Shared ClientDB change -> update client.template.dbml.
Cross-database analysis or lineage change -> update integration.cross-db.dbml.
Tenant-only divergence -> add or update a file under client-variants/.
- Read references/management-patterns.md before deciding file placement.
- Read references/dbml-modeling-rules.md before adding tables, keys, or logical refs.
- If the project has no DBML structure yet, scaffold it with
scripts/scaffold_multi_db_dbml.py.
- Apply the smallest change that preserves the structure split between physical schemas and logical integration views.

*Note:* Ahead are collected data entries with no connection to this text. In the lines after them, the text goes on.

N 3.851 3.417 1.877
N 13.654 3.471 1.901
La 6.271 4.055 1.92
La 16.094 4.071 1.924
N 11.322 4.477 1.915
La 9.749 6.38 1.926
N 15.04 6.351 1.924
B 14.058 7.4 1.925
N 8.051 8.241 1.926
N 11.363 8.536 1.921
N 14.997 -6.335 1.962
B 13.985 -5.304 1.975
N 11.322 -4.17 1.988
N 15.746 -2.894 1.951
La 13.283 -2.289 1.987
B 7.587 1.632 3.129
B 17.394 1.637 3.133
B 12.014 7.948 3.127
N 6.118 1.523 3.207
N 15.922 1.524 3.215
N 13.481 7.837 3.209
N 13.402 -4.896 3.255
B 11.993 -4.445 3.305
N 8.378 -7.398 3.532
N 11.208 11.518 3.535
N 11.262 -0.974 3.569
N 8.439 5.205 3.55
La 9.959 -9.445 3.839
La 13.258 -7.486 3.834
La 6.476 -5.225 3.803
La 16.206 -5.235 3.833
La 9.737 -3.124 3.83
La 13.163 1.042 3.831
La 3.374 1.101 3.819
La 19.5 -3.153 3.857
La 6.434 -1.102 3.886
La 16.212 -1.094 3.889
La 9.923 3.154 3.853
La 13.211 5.242 3.871
N 8.403 1.113 4.167
N 18.21 1.114 4.169
N 11.193 7.418 4.157
N 15.952 -7.849 4.498
N 13.523 -1.522 4.514
N 15.906 4.77 4.49
N 13.495 11.111 4.493
B 12.041 -1.65 4.562
B 7.613 4.679 4.578
B 17.382 4.686 4.561
B 12.026 11 4.573
La 13.329 -3.992 5.704
N 15.78 -3.436 5.736
N 15.783 9.17 5.741
N 13.657 -9.748 5.761
B 12.198 -9.571 5.776
N 11.53 -8.239 5.811
B 15.381 -7.393 5.781
La 9.836 -6.393 5.762
N 14.413 -6.337 5.778
N 8.322 -4.469 5.763
N 18.103 -4.465 5.784
B 7.434 -3.268 5.779
B 17.227 -3.261 5.774
N 21.181 -2.218 5.781
N 11.376 -2.149 5.805
N 8.064 -1.924 5.824
N 17.878 -1.928 5.797
B 14.073 -1.058 5.795
La 9.761 -0.062 5.771
N 5.237 -0.021 5.776
N 15.058 -0.012 5.791
La 19.559 -0.046 5.772
N 21.129 1.848 5.789
N 11.315 1.866 5.801
La 6.278 2.252 5.767
La 16.089 2.25 5.764
N 13.653 2.861 5.803
B 12.207 3.056 5.788
N 8.261 4.091 5.787
N 18.051 4.119 5.773
N 11.568 4.397 5.777
B 15.353 5.233 5.775
La 9.866 6.256 5.78
N 14.379 6.29 5.779
La 13.366 8.575 5.765
B 14.061 11.562 5.777
B 17.411 -7.947 6.988
B 12.029 -1.593 7.003
B 21.832 -1.629 6.985
B 17.393 4.705 6.973
N 15.944 -7.842 7.07
N 13.505 -1.49 7.083
N 15.925 4.797 7.062
N 13.498 11.116 7.065
N 11.215 -5.194 7.318
N 8.403 1.096 7.404
N 18.205 1.105 7.395
N 11.199 7.41 7.411
La 13.181 -7.377 7.633
La 16.185 -5.219 7.707
La 19.503 -3.151 7.703
La 9.699 -3.144 7.683
La 6.43 -1.075 7.675
La 16.231 -1.059 7.685
La 13.206 1.101 7.743
La 23.003 1.106 7.725
La 9.912 3.153 7.709
La 19.733 3.173 7.691
La 13.193 5.251 7.673
La 16.243 7.404 7.732
N 18.231 -7.417 8.017
N 21.013 -1.105 8.021
N 18.209 5.264 7.991
N 11.225 -1.088 8.061
N 15.919 -11.104 8.348
N 13.49 -4.788 8.325
N 13.491 7.849 8.346
B 12.024 -4.68 8.376
N 15.924 1.538 8.354
B 7.584 1.633 8.429
B 17.394 1.645 8.426
B 12.022 7.951 8.432
B 15.349 -11.546 9.634
N 13.647 -9.163 9.611
La 16.074 -8.556 9.615
N 15.032 -6.274 9.624
La 19.552 -6.247 9.631
B 14.048 -5.227 9.616
N 17.857 -4.373 9.631
N 11.358 -4.117 9.592
N 21.177 -4.09 9.641
B 17.212 -3.038 9.627
N 15.761 -2.851 9.628
La 13.319 -2.236 9.623
La 23.136 -2.239 9.631
N 18.095 -1.839 9.631
N 14.388 0.038 9.647
N 24.17 0.039 9.636
La 9.859 0.067 9.635
La 19.668 0.073 9.625
B 15.362 1.095 9.642
N 11.556 1.944 9.642
N 21.358 1.943 9.634
N 8.234 2.23 9.634
N 18.049 2.239 9.629
B 12.201 3.28 9.638
B 22.003 3.281 9.624
N 13.651 3.467 9.626
La 16.077 4.078 9.626
N 11.318 4.477 9.638
N 21.114 4.476 9.635
N 15.047 6.357 9.624
La 19.55 6.387 9.619
B 14.063 7.406 9.63
N 17.853 8.255 9.645
B 17.212 9.594 9.637
N 15.763 9.786 9.64
N 8.294 -1.843 9.651
B 17.388 -10.998 10.837
B 12.006 -4.688 10.808
B 21.832 -4.683 10.844
B 17.4 1.642 10.834
N 15.919 -11.108 10.921
N 13.475 -4.784 10.901
N 15.93 1.543 10.926
N 13.496 7.841 10.921
N 18.206 -7.405 11.243
N 18.204 5.225 11.241
N 11.194 -1.099 11.254
N 21.007 -1.082 11.254
La 16.219 -5.234 11.518
La 13.19 1.081 11.539
La 22.988 1.079 11.532
La 16.206 7.402 11.542
La 13.186 -7.392 11.565
La 19.503 -3.155 11.562
La 16.22 -1.076 11.581
La 26.025 -1.071 11.588
La 9.908 3.165 11.561
La 19.714 3.166 11.552
La 13.186 5.239 11.594
La 19.491 9.477 11.556
N 20.99 7.417 11.843
N 21.016 -5.217 11.877
N 8.401 1.094 11.864
N 18.225 1.1 11.853
N 15.916 -7.837 12.18
N 13.482 -1.526 12.196
N 23.291 -1.53 12.196
N 15.916 4.809 12.2
B 17.384 -7.944 12.268
B 12.013 -1.633 12.281
B 21.822 -1.628 12.281
B 17.385 4.696 12.274
N 21.344 -8.255 13.443
N 18.032 -8.54 13.471
B 15.345 -7.398 13.466
La 19.655 -6.378 13.49
N 14.368 -6.342 13.463
N 18.088 -4.47 13.456
La 13.334 -4.064 13.472
La 23.107 -4.077 13.52
N 15.758 -3.448 13.47
B 17.21 -3.268 13.47
N 11.363 -2.228 13.484
N 21.168 -2.22 13.484
N 17.857 -1.932 13.451
B 14.051 -1.081 13.482
B 23.855 -1.091 13.485
La 9.742 -0.064 13.491
La 19.556 -0.062 13.483
N 15.028 -0.027 13.476
N 24.832 -0.036 13.487
N 11.314 1.841 13.482
N 21.115 1.851 13.482
La 25.881 2.242 13.49
La 16.075 2.252 13.488
N 13.645 2.865 13.473
N 23.449 2.853 13.476
B 12.192 3.044 13.472
B 22.002 3.047 13.477
N 18.04 4.103 13.476
N 21.356 4.384 13.477
B 15.349 5.244 13.492
N 14.367 6.293 13.498
La 19.656 6.26 13.479
N 18.082 8.159 13.477
N 15.749 9.175 13.518
B 17.199 9.358 13.496
N 17.85 10.691 13.483
B 17.374 -7.962 14.679
B 12.016 -1.636 14.691
B 21.82 -1.633 14.695
B 17.392 4.693 14.685
N 15.904 -7.847 14.752
N 13.486 -1.529 14.768
N 23.288 -1.534 14.772
N 15.923 4.797 14.773
N 20.982 -5.233 15.119
N 18.208 1.113 15.08
N 27.997 1.092 15.088
N 20.999 7.42 15.092
La 22.967 -7.426 15.389
La 16.213 -1.095 15.377
La 25.987 -1.099 15.401
La 23.001 5.237 15.376
N 5.401 5.674 -14.98
N 7.972 3.845 -13.932
N 4.847 3.637 -13.764
Mo 6.387 4.807 -13.418
N 6.457 4.639 -11.48
N 1.923 1.929 -11.282
N 4.876 1.747 -11.163
N 3.243 4.839 -11.211
N 1.717 7.472 -11.238
N 8.359 1.734 -11.149
Zn 8.124 3.641 -10.743
Zn 4.876 3.725 -10.714
Mo 3.273 0.957 -10.601
Zn 6.666 0.973 -10.597
Zn 1.626 3.753 -10.608
Zn 0.034 6.6 -10.586
Mo 3.249 6.601 -10.613
Zn 1.617 9.4 -10.62
Mo 10.254 0.807 -10.465
N 3.243 6.62 -8.769
N 3.259 0.996 -8.724
N 4.914 3.763 -8.692
N 8.075 3.8 -8.716
N 4.937 -1.774 -8.578
N 8.003 -1.817 -8.563
N 9.718 1.04 -8.604
N 1.561 3.841 -8.598
N -1.533 3.868 -8.582
N 0.052 6.444 -8.562
N 6.483 0.819 -8.542
N 0.079 1.04 -8.12
Mo 6.497 4.608 -8.099
Zn 3.178 -0.912 -7.985
Zn 9.743 -0.896 -7.966
Zn 8.105 1.926 -8.007
Zn 3.287 4.732 -7.983
Mo 6.483 -0.925 -7.943
Zn 4.882 1.907 -7.944
Zn -1.646 1.956 -7.911
Zn 1.736 1.969 -7.906
Mo 0.024 4.693 -7.949
Zn -1.593 7.423 -7.875
Zn 1.676 7.55 -7.808
N 6.538 4.321 -6.368
N 4.653 -3.547 -6.076
N 6.504 -0.925 -6.083
N 0.017 4.652 -6.1
N 3.21 -0.756 -5.959
N -3.264 4.806 -5.959
N 3.279 4.764 -6.012
N 4.81 1.822 -5.915
N -1.712 1.886 -5.855
N 1.751 1.891 -5.849
Zn 0.016 0.878 -5.374
Zn 4.843 -1.791 -5.298
Mo 3.261 0.971 -5.284
Zn -1.638 3.805 -5.301
Zn 1.691 3.831 -5.289
Zn 4.905 3.76 -5.262
N 3.261 0.935 -3.435
N 0.005 0.837 -3.303
Zn 3.208 -0.95 -2.672
Zn -1.578 1.884 -2.703
Zn 1.588 1.852 -2.647

N in place of one Mo atom (Mo7N33Zn24, charge +1, atomic moments summing to 1.5 μB), loosely relaxed in r2SCAN:
64
Lattice="6.4993 5.6224 -5.2961 6.4993 -5.6224 -5.2961 -6.4993 5.6224 -5.2961" pbc="T T T"
N 7.995 3.692 -13.818
N 4.947 3.758 -13.849
Mo 6.484 4.636 -13.225
N 6.496 4.651 -11.375
N 1.7 1.823 -11.219
N 4.76 1.835 -11.204
N 8.222 1.84 -11.176
N 3.252 4.834 -11.23
N 1.648 7.418 -11.161
Zn 6.494 0.938 -10.674
Mo 3.241 0.931 -10.584
Mo 9.771 1.003 -10.557
Zn 1.638 3.753 -10.632
Zn 4.854 3.754 -10.576
Zn 8.136 3.757 -10.573
Mo 3.223 6.583 -10.575
Zn 1.599 9.345 -10.557
Zn -0.044 6.438 -10.516
N 8.026 -1.805 -8.678
N 3.249 0.904 -8.732
N 9.803 1.046 -8.698
N 1.932 3.559 -8.683
N 3.225 6.585 -8.717
N 4.968 -1.828 -8.63
N 6.504 0.8 -8.631
N -0.022 0.782 -8.547
N 5.017 3.768 -8.55
N 8.068 3.791 -8.538
N -1.32 4.043 -8.417
N -0.117 6.095 -8.428
Mo 6.501 -0.951 -8.006
Zn 9.74 -0.893 -7.984
Zn 3.231 -1.01 -7.942
Zn 1.575 1.818 -7.945
Zn 4.89 1.844 -7.945
Zn 8.104 1.864 -7.915
Zn -1.524 2.004 -7.894
Zn 3.31 4.713 -7.94
Mo 6.52 4.672 -7.924
Zn 1.528 7.334 -7.896
Zn -1.686 7.497 -7.919
N -0.488 4.947 -7.783
N -0.172 4.765 -6.471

- Validate naming consistency for shared business keys such as
project_no, then review the result in the DBML visualizer.
Default Layout
Prefer this layout unless the repository already uses a stronger convention:
dbml/
primary.dbml
client.template.dbml
integration.cross-db.dbml
client-variants/
client-a.dbml
client-b.dbml
Keep client.template.dbml as the shared shape for all ClientDB_n instances. Create per-client files only for meaningful schema drift.
For this skill's generated starter files, use the dedicated output folder under the skill itself:
.github/skills/dbml-multi-db-schema/generated-dbml/
The scaffold script writes there by default unless --output-dir is provided explicitly.
Modeling Rules
- Model physical foreign keys only inside the same physical database.
- Model cross-database business-key links with
Ref: plus a note that the link is logical, not enforced by the database.
- Keep shared keys named and typed consistently across files. If
ProjectNo exists in multiple databases, use one canonical DBML field name such as project_no everywhere unless the project already has a fixed naming convention.
- Use narrow integration files. Include only the tables and columns needed to explain cross-database analysis paths.
- Do not duplicate every
ClientDB_1, ClientDB_2, ClientDB_3 schema if they are materially identical.
Common Requests
Example requests that should trigger this skill:
- "Add a new shared column to PrimaryDB and ClientDB DBML files."
- "Create a cross-db ERD that links client records to primary projects by ProjectNo."
- "Add a tenant-specific DBML variant for one client with extra billing tables."
- "Restructure our DBML files so the central schema and client template are separate."
Resources
scripts/scaffold_multi_db_dbml.py
Create starter DBML files for primary.dbml, client.template.dbml, and integration.cross-db.dbml. Save them to generated-dbml/ under this skill by default.
- references/management-patterns.md
Decide where a DBML change belongs and when to create a tenant-specific variant.
- references/dbml-modeling-rules.md
Apply consistent rules for business keys, logical refs, schemas, and notes.
Output Expectations
When editing or creating DBML with this skill:
- Keep file contents in English.
- Preserve existing repository naming if already established.
- Explain whether each relationship is physical or logical.
- Prefer a few coherent files over one giant monolith.
- Mention any ambiguity that affects whether a change belongs in
client.template.dbml or client-variants/.